The federal New Markets Tax Credit program (NMTC) is designed to encourage investment in distressed or low-income communities. The New Markets Tax Credit Coalition* recently released its 2016 New Markets Tax Credit Progress Report.
The report’s findings are based on a survey sent by the NMTC Coalition to all Community Development Entities (CDEs) receiving an NMTC allocation. 87 CDEs that have received a total of $26 billion in NMTC allocations since 2003 responded. Survey respondents represented 80% of NMTC program activity in 2016.
For 2016, these CDEs reported:
- $1.8 billion in financing supporting $3 billion in total project costs
- 171 projects – 144 of which involved construction or renovation
- 76% of projects in severely distressed communities
- 22% of projects in non-metropolitan counties
- More than 60% of projects involved a community facility component
Projects receiving funding between 2014 and 2016, according to the report, included:
- Manufacturing: 26.8%
- Healthcare: 14.6%
- Education/youth: 10.6%
- Mixed use: 10.5%
- Incubators/shared space: 6.4%
Perhaps the most noteworthy trend in 2016 NMTC project selection was the increase in the financing of incubators, shared or creative office space, “Makerspaces,” and other physical infrastructure supporting entrepreneurs in the new economy.” (11 projects)

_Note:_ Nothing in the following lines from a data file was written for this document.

Compound	System	Functional	Remark	Energy of the overall reaction per atom removed [eV]
amorphous Al₂O₃ with 7.2 F/nm²	reaction Al* + 3 F* + 2 HCOOH(g) → Al vacancy + AlF(HCOO)2(g) + 2 HF(g) at a top Al atom (originally bonded to 2 O and 2 F), lateral cell area of 1.11 nm²	ωB97M-V//r2SCAN+rVV10	r2SCAN+rVV10 missed its lab check on which materials etch; one patch of a glass that a learned potential made; the surface is metastable, as it has a lower form	2.94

Computed values

At the r2SCAN+rVV10 level, PhSH adsorbed on bare Cu2O(111) (coverage 0.81 per nm², intact) (remark: not checked against measurements) shows an E_ad (negative values indicate attraction to the surface) of -1.80 eV.
According to transition-state theory on optB88-vdW//r2SCAN+rVV10, the reaction [C6H6N]* + SiH2I2 → I* + [C6H6N]SiH2I* at a full inhibitor layer of aniline (bound by aniline → C6H6N* + ½ H2; 4.5 per nm²), less one molecule per cell, on clean TiN (100) facet (1.78 nm² cell, gas at 10 Pa) (remark: not checked against measurements; a product has no bond to the surface, and might desorb; other bonds change too; the product can fall back, so it assumes a further step that takes 1 s; with estimated vibrations) has a log10(net TOF / s⁻¹) at 250 °C, without competing reactions of -8.0, a log10(net TOF / s⁻¹) at 400 °C, without competing reactions of -9.1 and a log10(net TOF / s⁻¹) at 550 °C, without competing reactions of -9.8.
According to detailed balance with unit sticking on r2SCAN+rVV10//rev-vdW-DF2, surface-bound SiBr₃N(CH₃)₂ on silicon-terminated TaSi₂(101̄2) (remark: the same calculation in rev-vdW-DF2 missed its lab check on binding energies) has a common logarithm of the desorption rate coefficient k_des in s⁻¹ at 200 °C of 10.4, a common logarithm of the desorption rate coefficient k_des in s⁻¹ at 300 °C of 11.8 and a common logarithm of the desorption rate coefficient k_des in s⁻¹ at 400 °C of 12.7.
At the transition-state theory on rev-vdW-DF2//r2SCAN+rVV10 level, the reaction O-Ru(EtCp)* + O3 → O-Ru(EtCpO3)* (oxidant's insertion; following O-H* + Ru(EtCp)(dmpd) → O-Ru(EtCp)* + Hdmpd; the grafted Ru is bonded to one O and one OH of the surface; dmpd = 2,4-dimethylpentadienyl) on silanol-terminated SiO₂(101) in the α-cristobalite structure, α_OH = 4.9 OH/nm² (single silanols only) (1.63 nm² cell) (remark: not checked against measurements; a spin crossing wasn't calculated; its electronic state is in doubt; one determinant describes ozone poorly; the surface has already gained unpaired spins) shows a log10 of the rate constant in s⁻¹ from the adsorbed state at 100 °C of 2.1, a log10 of the rate constant in s⁻¹ from the adsorbed state at 200 °C of 4.4, a log10 of the rate constant in s⁻¹ from the adsorbed state at 300 °C of 6.0 and a log10 of the rate constant in s⁻¹ from the adsorbed state at 400 °C of 7.0.
According to a collision-limit estimate on ωB97M-V//PBE0-D3(BJ) with Lindemann falloff, the gas-phase reaction CH3C(CH2)CH3 → CH3C(CH2)CH2 + H (remark: not checked against measurements) has a log10(k_max / s⁻¹) at 300 °C in 100 Pa N₂, with k_max an upper bound on the rate constant of -16.1.
At the ωB97M-V//ωB97X-D3(BJ) level, an intermediate minimum on the potential energy surface for the gas-phase ligand exchange Ti(CH₃)Cl₃ + AlH₃ → TiH(CH₃)Cl₂ + AlH₂Cl (singlet, with both the old and the new bonds) (remark: not checked against measurements) shows a ΔH(298 K) relative to separated reactants of -81.0 kJ mol⁻¹.
At the ωB97M-V/SMD//B3LYP-D4 with no outer waters level, the reaction [Ca(H₂O)₉]²⁺ + SO₄²⁻ ⇌ [Ca(SO₄)(H₂O)₅] + 4 H₂O in aqueous solution (ligand, in any protonation state: sulfate) (remark: this method missed its lab check; the method's mean absolute error on like measurements is 8.1 log units) shows a log10 K_assoc at T = 25 °C of 11.9 and a standard free energy of reaction (ΔG°_r, 25 °C) of -67.9 kJ mol⁻¹.
At the ωB97M-V//ωB97X-D3(BJ) level, gaseous GaF2(thf) (name: difluoro(tetrahydrofuran)gallium) (remark: not checked against measurements) shows an adiabatic EA with the anion optimized to a complex of weakly interacting fragments of 2.40 eV.
According to a collision-limit estimate on PBE0-D3(BJ), the gas-phase reaction BCl2(NH2) → BCl(NH2) + Cl (remark: not checked against measurements) has a common logarithm of an upper bound on the high-pressure-limit rate constant in s⁻¹ at 200 °C of -37.5, a common logarithm of an upper bound on the high-pressure-limit rate constant in s⁻¹ at 300 °C of -28.0 and a common logarithm of an upper bound on the high-pressure-limit rate constant in s⁻¹ at 400 °C of -21.3.
At the r2SCAN+rVV10 on r2SCAN geometries level, interstitial Ge in amorphous SiO₂ (charge 0, mean over cells) (remark: not checked against measurements; a learned potential made the glass; an electronic state is unsure) shows an E_m (10 Å, from lowest-energy site) of 1.95 eV.
According to HSE06 on r2SCAN geometries, a Zn atom (bonded to 4 O; 2.71 Å from the defect) at interstitial H (charge -1; as H on metal; nearest metals In at 1.8 Å, Ga at 2.6 Å, Zn at 2.7 Å, Zn at 2.7 Å and In at 2.7 Å) in amorphous oxide with a metal composition of In:Ga:Zn = 2:1:1 (remark: such values missed their lab check; a learned potential made the glass; usually not the lowest form at this charge; includes a lasting rearrangement of the glass) has a nuclear quadrupole coupling constant C_Q of ⁶⁷Zn of 18.4 MHz.
At the r2SCAN level, an O interstitial defect paired with substitutional S in diamond-cubic Ge (at the measured lattice, charge 0, C1 symmetry, local vibrational mode: the 4th highest of 4) shows a mode kinetic energy fraction on the defect S of 0.40, a fractional contribution to the mode kinetic energy from a Ge neighbour 1.75 Å away from the O of the defect of 0.24, a fractional contribution of a nearby germanium atom to the kinetic energy of the mode (greater of 2 such contributions) of 0.08, a squared amplitude of the normalized mass-weighted eigenvector on a nearby Ge atom (smaller value of 2 such atoms) of 0.07, a fractional contribution to the mode kinetic energy from a Ge neighbour 2.32 Å away from the S of the defect of 0.07 and an angular deviation from ⟨110⟩ of the motion of the sulfur atom in the defect of 20 °.
At the B2GP-PLYP-D3(BJ)//ωB97X-D3(BJ) level, the gas-phase dissociative ionization e⁻ + MoO2MeCl → MoO2Cl⁺ + CH3 + 2 e⁻ (remark: not checked against measurements) shows a thermochemical threshold at 0 K of 12.11 eV.
At the r2SCAN-D4//ωB97X-D3(BJ) level, the gas-phase ligand exchange Ru(MeCp)2 + AlH3 → RuH(MeCp) + AlH2(MeCp) (remark: not checked against measurements) shows an enthalpy of the singlet transition state for step 1 of 2 relative to the separated reactants at 298 K of 54.0 kJ mol⁻¹.
At the ωB97X-D3(BJ) level, gaseous SiMe2(OSiMe3)2⁺ (doublet, cation of: octamethyltrisiloxane) shows a min. Hirshfeld spin pop., single CH₃ unit of 0.00, a maximum Hirshfeld spin on an individual CH₃ fragment of 0.67, a lowest Hirshfeld spin population on a single Si atom of 0.00, a maximum Hirshfeld spin population on a single Si atom of 0.14, a lowest Hirshfeld spin population on a single O atom of 0.00 and a maximum Hirshfeld spin population on a single O atom of 0.07.
At the ωB97X-D3(BJ) level, gaseous GeCl4 (name: germanium tetrachloride) shows a r(Ge-Cl) (center to ligand) of 2.108 Å, a Cl-Ge-Cl bond angle (min.) of 109 ° and a widest Cl–Ge–Cl angle of 110 °.
According to LAK on r2SCAN geometries, an O vacancy holding one H (charge 0; as H on metal; the missing O was bonded to 3 Ga; nearest metals Ga at 1.7 Å, Ga at 2.2 Å, Ga at 2.4 Å, Ga at 3.1 Å and Zn at 3.5 Å) in amorphous Ga-Zn oxide (Ga:Zn = 5:1) (remark: not checked against measurements; a learned potential made the glass; this form is never the stable one in HSE06) has a standard deviation of the complete electron paramagnetic resonance line shape from hyperfine coupling to indium, gallium and hydrogen nuclei of 160.3 mT, an rms width of the whole ESR spectrum from In, Ga and H hyperfine coupling with the dominant nucleus omitted of 8.8 mT and a spin delocalization (participation ratio, fraction of the ~170-atom cell) of 0.022.
At the r2SCAN level, Al₂O₃ [R3̄c] (corundum-type structure, in shear on (0001) along [-1100], other stresses relaxed) (remark: not checked against measurements; in r2SCAN an instability sets in before the peak) shows a shear strain (engineering) at peak stress of 21 %.
According to r2SCAN, a H interstitial defect paired with an As monovacancy in CuAu-I ordered GaInAs₂ [P4̄m2] (an ordered alloy, in its lowest form at each charge) (remark: not checked against measurements) has a relaxation volume ΔV_rel of the 0 charge state of -10.1 Å^3, a slope of the defect formation energy versus biaxial strain in the (001) plane (tensile positive) for charge state 0 of 100 meV/%, a formation energy change per unit tensile strain under uniaxial stress along [100] (tetragonal axes), lowest value over orientations, q = 0 of -30 meV/% and a max. dE_f/dε over orientations (uniaxial stress ∥ [100], tetragonal cell, tensile ε > 0, q = 0) of 129 meV/%.
According to r2SCAN+rVV10, cation–anion codoped Pca2₁ HfO₂ (Y on 12.5% of cation sites, F on 6.25% of anion sites) (stress-free, one quasi-random Hf28Y4O60F4 cell, single domain, axis 1 the long one and 3 along the polarization as counted from fluorite) (remark: not checked against measurements) has an elastic tensor component C44 of 88 GPa, an elastic tensor component C55 of 90 GPa and an elastic tensor component C66 of 125 GPa.
At the PBEsol on r2SCAN+rVV10 geometries level, an unsupported (001) nanosheet comprising 12 cationic layers of orthorhombic Pca21-HfO₂ (polar axis c, with 1 × (OH⁻ added on the positive face and H⁺ added on the negative face) per 26 Å² cell) (remark: not checked against measurements) shows a surface formation energy (mean of both faces, relative to the crystal and free H2O at 0 K) of 1.3 J/m^2, an E_rel w.r.t. monoclinic P21/c bulk and H₂O(g) at 0 K of 233.4 meV per cation and an energy of the uncleaved crystal above the bulk monoclinic phase (space group P21/c) of 60.0 meV per cation.
According to harmonic transition-state theory on RPBE//rev-vdW-DF2, MoOCl₄* → MoCl₄* + O* on Mo(110) precovered with 10.7 H/nm² (1.12 nm² cell) (remark: the layer rearranges into a higher form than its reference, and a lower one may exist; no saddle, as the path falls straight to the products; may be too fast, as any rise to the separated fragments isn't counted) has a log10 of the reactive uptake coefficient at 300 °C, excluding site blocking by the layer of 0.0.
According to PBEsol, the band of the bend of SiH bonded to two Ge and Si (2 modes per cell) at the reacting site after the step SiH4(g) → SiH3* + H* (at the two atoms of one dimer (bare Si and bare Si)) on clean Si0.25Ge0.75(001)-2×1 (2.5 nm² cell) (remark: the product may have lower forms) has an intensity-weighted mean harmonic frequency of 574 cm-1.
According to harmonic transition-state theory on optB88-vdW//rev-vdW-DF2, the reaction SiBr* + H* → HBr* + Si* on Si-terminated C54-TiSi2(111) (remark: the same calculation in rev-vdW-DF2 missed its lab check on barriers; only an estimate, as no saddle converged) has a common logarithm of the rate constant of the forward reaction in s⁻¹ per site, at 200 °C and unit coverages of -1.6, a common logarithm of the rate constant of the forward reaction in s⁻¹ per site, at 300 °C and unit coverages of 1.1 and a common logarithm of the rate constant of the forward reaction in s⁻¹ per site, at 400 °C and unit coverages of 3.0.
According to scalar-relativistic Hartree-Fock, an isolated system of one neutral phosphorus atom and one neutral ruthenium atom (lowest electronic state found, relative to the separate atoms) (remark: not checked against measurements) has an interatomic potential at 0.2 Å of 11804.1 eV, an interatomic potential at 0.25 Å of 7232.1 eV, an interatomic potential at 0.3 Å of 4759.3 eV, an interatomic potential at 0.35 Å of 3320.0 eV, an interatomic potential at 0.4 Å of 2355.4 eV and an interatomic potential at 0.45 Å of 1679.5 eV.
At the ωB97M-V//ωB97X-D3(BJ) level, gaseous IrOF (name: fluorooxoiridium) shows an E(cation, optimized) − E(cation, neutral geometry) of -0.06 eV and an anion energy change on optimisation from the neutral molecule's geometry of -0.27 eV.
According to ωB97M-V//r2SCAN+rVV10, the reaction SiH3CH3(g) → SiH2CH3* + H* (dissociative adsorption) at two neighbouring atoms of a step's edge (bare Si and bare Si) on otherwise H-covered 4H-SiC(000-1) with bilayer steps (2.62 nm² cell) (remark: not checked against measurements; a structure isn't fully relaxed; its electronic state is in doubt) has an adsorption energy of the reactant before it reacts (negative values mean binding) of -0.32 eV and an E(product) − E(separated reactants) of -3.39 eV.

* The New Markets Tax Credit (NMTC) Coalition is a national membership organization that advocates on behalf of the NMTC program. The Coalition, which now includes more than 150 members, is managed by Rapoza Associates, a public interest lobbying, policy analysis and government relations firm located in Washington, DC. Paul Anderson is the principal author of this report.